Descriptive Statistics

Before we can analyze data, we must describe it. Where is the center? How spread out is it?

Measures of Central Tendency

  • Mean ($\bar{x}$): The average. Sensitive to outliers.
  • Median: The middle value. Robust to outliers.
  • Mode: The most frequent value.
$$ \bar{x} = \frac{\sum x}{n} $$

Measures of Dispersion

How spread out is the data?

  • Range: Max - Min.
  • Variance ($s^2$): Average squared deviation from the mean.
  • Standard Deviation ($s$): Square root of variance.
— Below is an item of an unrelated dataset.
eV below the conduction-band bottom.", "Counting from the valence-band top, the study from r²SCAN's energies, in HSE06's gap of 7.2 eV, has (+2/+1) at 0.97 eV; (+1/0) at 2.33 eV; (0/−1) at 6.47 eV. That puts (+2/+1) 6.21 eV, (+1/0) 4.85 eV and (0/−1) 0.72 eV below HSE06's conduction-band bottom.", "At a charge of +1, with four unpaired electrons and 86% of the atoms' spin on one Co, it has 4 O at 1.87 Å, where Mg had 4 O at 1.95 Å. At a charge of 0, with three unpaired electrons and 93% of the atoms' spin on one Co, it has 4 O at 1.97 Å, where Mg had 4 O at 1.95 Å. At a charge of +3, with four unpaired electrons and 60% of the atoms' spin on one Co, it has 4 O at 1.78 Å, where Mg had 4 O at 1.95 Å. At a charge of −1, with two unpaired electrons and 96% of the atoms' spin on one Co, it has 4 O at 1.98 to 2.09 Å, where Mg had 4 O at 1.95 Å.", "In DD-RSH-CAM some of the charge is in a band at a charge of −2, so that state is left out.", "The defect's own relaxation in DD-RSH-CAM gained 0.92 eV at +3, 0.15 eV at +2, 0.02 eV at +1, 0.01 eV at 0 and 0.04 eV at −1.", "At a charge of +1 the defect can capture an electron from the conduction-band bottom, which frees 6.10 eV. The atoms then move, by 1.2 amu^½ Å in mass-weighted distance, and give 1.39 eV to phonons, so the emission peaks at 4.71 eV. Of that relaxation, 0.48 eV is the correction for the cell's size, mostly for the ions' polarisation beyond it. The motion and its forces are only those within the cell. By the forces that set off that motion, the phonons' mean energy is 92 meV, and so the Huang–Rhys factor is 15. That makes the band 0.84 eV wide at half its height in the cold, and 0.87 eV at 300 K. The two states' parabolas cross 4.0 eV up, which is the classical barrier to capture without light. Any error in DD-RSH-CAM's gap passes into these energies. Stiff modes rule the phonons' mean energy, so the Huang–Rhys factor is a lower bound. This isn't the light of a transition within Co's own d or f shells, which wasn't calculated. This hybrid's light, as it's calculated here, wasn't checked against measurement.", "Where Co has a partly filled d or f shell, its levels are less sure, since its starting structures and spins come from semilocal functionals, and a hybrid too can misplace such a shell. The search stops at a charge of −2, though the defect may have room for more electrons. So a level may be missing where the Fermi level is high. Runs beyond it were made, but some didn't settle or rearranged the whole cell.", "The level (0/−1) lies so near the conduction-band bottom that the charge −1 may not be stable. In the study in r²SCAN, the last hole at a charge of +3 is bound hardly more deeply, if at all, than one that traps itself in the perfect crystal, which gains 0.67 eV with its self-interaction avoided. So it may belong or pass to the host, and that charge may not be stable. In our tests on nine oxides of Zn, Cd or main-group metals, DD-RSH-CAM's gap was always wider than the measured one, by 0.7 eV on average. So this gap may be too wide, and levels may lie nearer one edge or both than is given.", "No charge more positive than +3 was calculated, though it may reach one, so a level may be missing, and the formation energy too high."]}, "run_times": ["HSE06 single point, with a search for lower states, in our DFT code, 2 runs (84 atoms): 163 to 281 s each on 8 vCPUs (AMD EPYC).", "HSE06 relaxation, with a search for lower states, in our DFT code, 8 runs (84 atoms): 75 to 1,791 s each on 8 vCPUs (AMD EPYC).", "HSE06 band edges of the host in our DFT code (14 atoms): 12 s on 16 vCPUs (AMD EPYC).", "DD-RSH-CAM single point, with a search for lower states, in our DFT code, 2 runs (84 atoms): 335 to 918 s each on 8 vCPUs (AMD EPYC, Intel Xeon).", "DD-RSH-CAM relaxation, with a search for lower states, in our DFT code, 10 runs (84 atoms): 305 to 6,997 s each on 8 vCPUs (AMD EPYC, Intel Xeon).", "DD-RSH-CAM band edges of the host in our DFT code (14 atoms): 18 s on 16 vCPUs (AMD EPYC).", "HSE06 single point of a reference in our DFT code, 2 runs (2 atoms): 24 to 372 s each on 8 vCPUs (AMD EPYC).", "r²SCAN single point, with a search for lower states, in our DFT code, 5 runs (84 atoms): 34 to 110 s each on 8 vCPUs (AMD EPYC).", "r²SCAN single point of a reference in our DFT code, 2 runs (2 atoms): 4 to 17 s each on 8 vCPUs (AMD EPYC)."]}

can take up most or all of the contact, as that may be only 11 Å thick", "the search is short and can miss the lowest arrangement, and the barriers have no image lowering or band bending", "the k-mesh is shifted to leave out the zone's centre, so states at a band's very edge aren't sampled; a negative barrier means that the Fermi level lies in the band, and its size is rough", "VASP supplied the band edges' small steps from the k-mesh to the true extrema, and the spin–orbit shift", "in choosing the cells, any more or less N than a stoichiometric face has was priced at whichever end of the semiconductor's range of chemical potentials favours it least"], "caution": "Some of these results are doubtful; see the notes after them.", "electron_barrier_eV": 2.11, "hole_barrier_eV": 3.67, "hse06_band_gap_eV": 5.78, "interface_energy_J_per_m2": 3.2, "interface_energy_with_no_reservoir_J_per_m2": 3.2, "values_are": "means over the cells", "cells_without_a_result": 0, "barrier_standard_error_eV": 0.19, "barrier_standard_error_is": "from the 0.27 eV by which such a contact's cells usually scatter", "chemical_potentials_against_the_elements_eV": {"B": -1.32, "N": -1.32, "Bi": 0.0}, "cells": [{"contact_face": "(02-21)", "contact_strains_percent": [3.2, -5.8], "area_angstrom2": 36.9, "formula": "B60Bi12N60", "electron_barrier_eV": 2.02, "hole_barrier_eV": 3.76, "interface_energy_J_per_m2": 3.09, "k_mesh": [6, 4, 1], "largest_force_eV_per_angstrom": 0.101, "relaxation_settled": true, "thickest_mixed_layer_angstrom": 0.0, "contact_atoms": 12, "contact_atoms_over_3.6_angstrom_from_the_semiconductors": 10, "structure_from_the_learned_potential": {"lattice_angstrom": [[2.555, 3.613, 0.0], [-7.665, 3.613, 0.0], [0.933, 0.366, 33.916]], "species": ["Bi", "Bi", "Bi", "N", "N", "N", "N", "B", "B", "B", "B", "B", "B", "N", "B", "B", "N", "N", "N", "N", "N", "N", "N", "B", "B", "B", "B", "N", "B", "B", "N", "B", "N", "B", "N", "N", "N", "N", "N", "B", "B", "B", "B", "N", "N", "N", "N", "B", "B", "B", "B", "N", "N", "N", "N", "B", "B", "B", "B", "N", "N", "N", "N", "B", "B", "B", "B", "N", "N", "N", "N", "B", "B", "B", "B", "N", "N", "N", "N", "B", "B", "B", "B", "N", "N", "N", "N", "B", "B", "B", "B", "N", "N", "B", "N", "B", "N", "B", "B", "B", "B", "B", "B", "N", "N", "N", "N", "N", "N", "N", "B", "N", "B", "B", "B", "B", "B", "B", "B", "N", "N", "N", "N", "Bi", "Bi", "Bi", "Bi", "Bi", "Bi", "Bi", "Bi", "Bi"], "cartesian_positions_angstrom": [[-0.744, 2.679, -12.758], [-4.22, 2.964, -11.704], [-4.53, 5.896, -11.011], [-1.281, 4.446, -8.304], [-1.278, 0.83, -8.305], [-3.836, 4.443, -8.305], [-6.384, 4.446, -8.3], [-0.003, 0.167, -8.088], [-5.114, 3.782, -8.071], [-2.553, 3.785, -8.072], [-0.002, 3.789, -8.072], [-1.279, 1.792, -7.063], [-3.832, 1.795, -7.058], [-5.112, 6.293, -7.053], [1.278, 1.798, -7.058], [-3.837, 5.411, -7.054], [-0.004, 2.672, -7.059], [-2.555, 2.676, -7.054], [-5.112, 2.675, -7.058], [-1.279, 0.892, -5.747], [-1.277, 4.508, -5.744], [-6.386, 4.51, -5.745], [-3.833, 4.51, -5.745], [0.002, -0.001, -5.725], [-0.0, 3.606, -5.723], [-2.553, 3.611, -5.721], [-5.109, 3.608, -5.722], [-0.001, 2.701, -4.472], [-3.83, 1.803, -4.465], [-1.279, 1.8, -4.467], [-2.554, 2.706, -4.474], [1.28, 1.803, -4.465], [-5.109, 6.32, -4.474], [-3.832, 5.416, -4.464], [-5.11, 2.704, -4.472], [-3.832, 4.517, -3.194], [-1.278, 4.517, -3.194], [-6.387, 4.517, -3.194], [-1.278, 0.903, -3.194], [-5.11, 3.613, -3.194], [-2.555, 3.613, -3.194], [-7.665, 3.613, -3.194], [0.0, 3.613, -3.194], [-5.11, 2.71, -1.916], [-2.555, 2.71, -1.916], [-5.11, 6.323, -1.916], [0.0, 2.71, -1.916], [-3.832, 5.42, -1.916], [-3.832, 1.807, -1.916], [-6.387, 5.42, -1.916], [-1.278, 1.807, -1.916], [-3.832, 4.517, -0.639], [-1.278, 4.517, -0.639], [-6.387, 4.517, -0.639], [-1.278, 0.903, -0.639], [-5.11, 3.613, -0.639], [-2.555, 3.613, -0.639], [-7.665, 3.613, -0.639], [0.0, 3.613, -0.639], [-5.11, 2.71, 0.639], [-2.555, 2.71, 0.639], [-5.11, 6.323, 0.639], [0.0, 2.71, 0.639], [-3.832, 5.42, 0.639], [-1.278, 5.42, 0.639], [-6.387, 5.42, 0.639], [-1.278, 1.807, 0.639], [-3.832, 4.517, 1.916], [-1.278, 4.517, 1.916], [-6.387, 4.517, 1.916], [-1.278, 0.903, 1.916], [-5.11, 3.613, 1.916], [-2.555, 3.613, 1.916], [-7.665, 3.613, 1.916], [0.0, 3.613, 1.916], [-5.11, 2.71, 3.194], [-2.555, 2.71, 3.194], [-5.11, 6.323, 3.194], [0.0, 2.71, 3.194], [-3.832, 5.42, 3.194], [-1.278, 5.42, 3.194], [-6.387, 5.42, 3.194], [-1.278, 1.807, 3.194], [-3.835, 4.516, 4.468], [-6.39, 4.514, 4.469], [-1.28, 0.902, 4.467], [-1.28, 4.513, 4.467], [-0.001, 3.614, 4.461], [-2.558, 3.613, 4.461], [-0.003, -0.0, 4.462], [-5.111, 3.612, 4.464], [-5.113, 6.319, 5.744], [-2.556, 2.705, 5.742], [-3.835, 5.417, 5.74], [-0.002, 2.707, 5.743], [1.276, 1.804, 5.74], [-5.112, 2.704, 5.746], [-1.278, 1.805, 5.737], [-3.832, 1.803, 5.738], [-2.555, 3.612, 6.991], [-5.111, 3.613, 6.994], [-0.001, 3.614, 6.991], [-0.002, -0.001, 6.995], [-3.834, 4.512, 7.02], [-6.39, 4.512, 7.019], [-1.279, 4.512, 7.017], [-1.279, 0.899, 7.015], [-0.001, 2.679, 8.324], [-5.112, 2.682, 8.324], [-5.11, 6.292, 8.329], [-3.833, 5.415, 8.332], [-2.556, 2.68, 8.325], [1.278, 1.801, 8.333], [-1.278, 1.802, 8.329], [-3.835, 1.803, 8.329], [-0.002, 3.79, 9.338], [-2.557, 3.787, 9.34], [-0.004, 0.175, 9.346], [-5.114, 3.783, 9.358], [-3.832, 4.448, 9.573], [-1.281, 0.835, 9.563], [-6.392, 4.449, 9.573], [-1.28, 4.445, 9.568], [-5.128, 2.431, 12.421], [-5.424, 5.371, 13.151], [-1.239, 2.061, 14.139], [-1.487, 4.941, 15.057], [-4.934, 5.272, 16.173], [-0.178, 1.027, 16.819], [-0.906, 4.12, 18.524], [-3.799, 3.485, 19.192], [-7.233, 3.786, 20.248]]}, "structure_relaxed_in_r2scan": {"lattice_angstrom": [[2.555, 3.613, 0.0], [-7.665, 3.613, 0.0], [1.031, 0.315, 33.938]], "species": ["Bi", "Bi", "Bi", "N", "N", "N", "N", "B", "B", "B", "B", "B", "B", "N", "B", "B", "N", "N", "N", "N", "N", "N", "N", "B", "B", "B", "B", "N", "B", "B", "N", "B", "N", "B", "N", "N", "N", "N", "N", "B", "B", "B", "B", "N", "N", "N", "N", "B", "B", "B", "B", "N", "N", "N", "N", "B", "B", "B", "B", "N", "N", "N", "N", "B", "B", "B", "B", "N", "N", "N", "N", "B", "B", "B", "B", "N", "N", "N", "N", "B", "B", "B", "B", "N", "N", "N", "N", "B", "B", "B", "B", "N", "N", "B", "N", "B", "N", "B", "B", "B", "B", "B", "B", "N", "N", "N", "N", "N", "N", "N", "B", "N", "B", "B", "B", "B", "B", "B", "B", "N", "N", "N", "N", "Bi", "Bi", "Bi", "Bi", "Bi", "Bi", "Bi", "Bi", "Bi"], "cartesian_positions_angstrom": [[-0.897, 2.737, -12.7], [-4.457, 3.145, -11.677], [-4.816, 6.111, -11.11], [-1.277, 4.463, -8.298], [-1.278, 0.856, -8.299], [-3.827, 4.461, -8.287], [-6.381, 4.464, -8.288], [0.001, 0.169, -8.123], [-5.108, 3.796, -8.081], [-2.55, 3.796, -8.081], [0.003, 3.803, -8.086], [-1.274, 1.815, -7.081], [-3.832, 1.819, -7.079], [-5.108, 6.308, -7.056], [1.28, 1.816, -7.077], [-3.833, 5.432, -7.072], [0.002, 2.696, -7.057], [-2.552, 2.694, -7.053], [-5.11, 2.694, -7.051], [-1.278, 0.908, -5.745], [-1.278, 4.521, -5.746], [-6.385, 4.519, -5.742], [-3.832, 4.52, -5.741], [-0.0, 0.009, -5.739], [0.0, 3.62, -5.733], [-2.555, 3.621, -5.732], [-5.109, 3.621, -5.73], [-0.001, 2.709, -4.472], [-3.832, 1.805, -4.474], [-1.278, 1.805, -4.474], [-2.555, 2.71, -4.473], [1.277, 1.806, -4.474], [-5.11, 6.322, -4.474], [-3.832, 5.42, -4.472], [-5.109, 2.709, -4.471], [-3.832, 4.517, -3.194], [-1.278, 4.517, -3.194], [-6.387, 4.517, -3.194], [-1.278, 0.903, -3.194], [-5.11, 3.613, -3.194], [-2.555, 3.613, -3.194], [-7.665, 3.613, -3.194], [0.0, 3.613, -3.194], [-5.11, 2.71, -1.916], [-2.555, 2.71, -1.916], [-5.11, 6.323, -1.916], [0.0, 2.71, -1.916], [-3.832, 5.42, -1.916], [-3.832, 1.807, -1.916], [-6.387, 5.42, -1.916], [-1.278, 1.807, -1.916], [-3.832, 4.517, -0.639], [-1.278, 4.517, -0.639], [-6.387, 4.517, -0.639], [-1.278, 0.903, -0.639], [-5.11, 3.613, -0.639], [-2.555, 3.613, -0.639], [-7.665, 3.613, -0.639], [0.0, 3.613, -0.639], [-5.11, 2.71, 0.639], [-2.555, 2.71, 0.639], [-5.11, 6.323, 0.639], [0.0, 2.71, 0.639], [-3.832, 5.42, 0.639], [-1.278, 5.42, 0.639], [-6.387, 5.42, 0.639], [-1.278, 1.807, 0.639], [-3.832, 4.517, 1.916], [-1.278, 4.517, 1.916], [-6.387, 4.517, 1.916], [-1.278, 0.903, 1.916], [-5.11, 3.613, 1.916], [-2.555, 3.613, 1.916], [-7.665, 3.613, 1.916], [0.0, 3.613, 1.916], [-5.11, 2.71, 3.194], [-2.555, 2.71, 3.194], [-5.11, 6.323, 3.194], [0.0, 2.71, 3.194], [-3.832, 5.42, 3.194], [-1.278, 5.42, 3.194], [-6.387, 5.42, 3.194], [-1.278, 1.807, 3.194], [-3.833, 4.516, 4.468], [-6.386, 4.516, 4.468], [-1.277, 0.902, 4.468], [-1.276, 4.515, 4.468], [0.001, 3.612, 4.469], [-2.556, 3.613, 4.469], [0.001, 0.0, 4.469], [-5.109, 3.614, 4.469], [-5.11, 6.318, 5.748], [-2.553, 2.704, 5.746], [-3.831, 5.415, 5.749], [0.002, 2.705, 5.747], [1.279, 1.8, 5.75], [-5.109, 2.706, 5.747], [-1.275, 1.801, 5.749], [-3.832, 1.802, 5.75], [-2.554, 3.616, 7.006], [-5.107, 3.616, 7.012], [0.001, 3.616, 7.006], [0.003, 0.002, 7.01], [-3.83, 4.516, 7.018], [-6.385, 4.514, 7.02], [-1.277, 4.514, 7.019], [-1.276, 0.9, 7.019], [0.004, 2.686, 8.328], [-5.107, 2.687, 8.329], [-5.108, 6.3, 8.332], [-3.829, 5.424, 8.353], [-2.554, 2.686, 8.328], [1.281, 1.808, 8.354], [-1.275, 1.809, 8.354], [-3.832, 1.81, 8.353], [0.004, 3.789, 9.357], [-2.552, 3.79, 9.355], [0.002, 0.177, 9.364], [-5.107, 3.777, 9.386], [-3.826, 4.457, 9.564], [-1.276, 0.841, 9.573], [-6.387, 4.457, 9.572], [-1.273, 4.45, 9.567], [-5.136, 2.646, 12.487], [-5.451, 5.586, 13.197], [-1.324, 2.301, 14.021], [-1.488, 5.157, 15.091], [-4.97, 5.47, 16.18], [-0.24, 1.245, 16.672], [-0.977, 4.192, 18.644], [-3.877, 3.56, 19.274], [-7.369, 3.815, 20.154]]}}, {"contact_face": "(11-23)", "contact_strains_percent": [5.0, -5.0], "area_angstrom2":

The average distance from the mean.
  • Coefficient of Variation (CV): Relative variability. $CV = (s/\bar{x}) \times 100\%$.
$$ s = \sqrt{\frac{\sum(x - \bar{x})^2}{n-1}} $$

Shape of Distribution

  • Skewness: Measure of asymmetry.
    • Positive Skew: Tail on the right (Mean > Median).
    • Negative Skew: Tail on the left (Mean < Median).
  • Kurtosis: Measure of "tailedness" (peakedness).
    • Leptokurtic: High peak, fat tails.
    • Platykurtic: Flat peak, thin tails.

Visualization

Box Plot (Box-and-Whisker): Shows the 5-number summary (Min, Q1, Median, Q3, Max).

Histogram: Shows frequency distribution.

Test Yourself

Q1: Which measure of central tendency is most affected by extreme outliers?

  • Mean
  • Median
  • Mode

Q2: If Mean > Median, the distribution is likely:

  • Symmetric
  • Positively Skewed (Right)
  • Negatively Skewed (Left)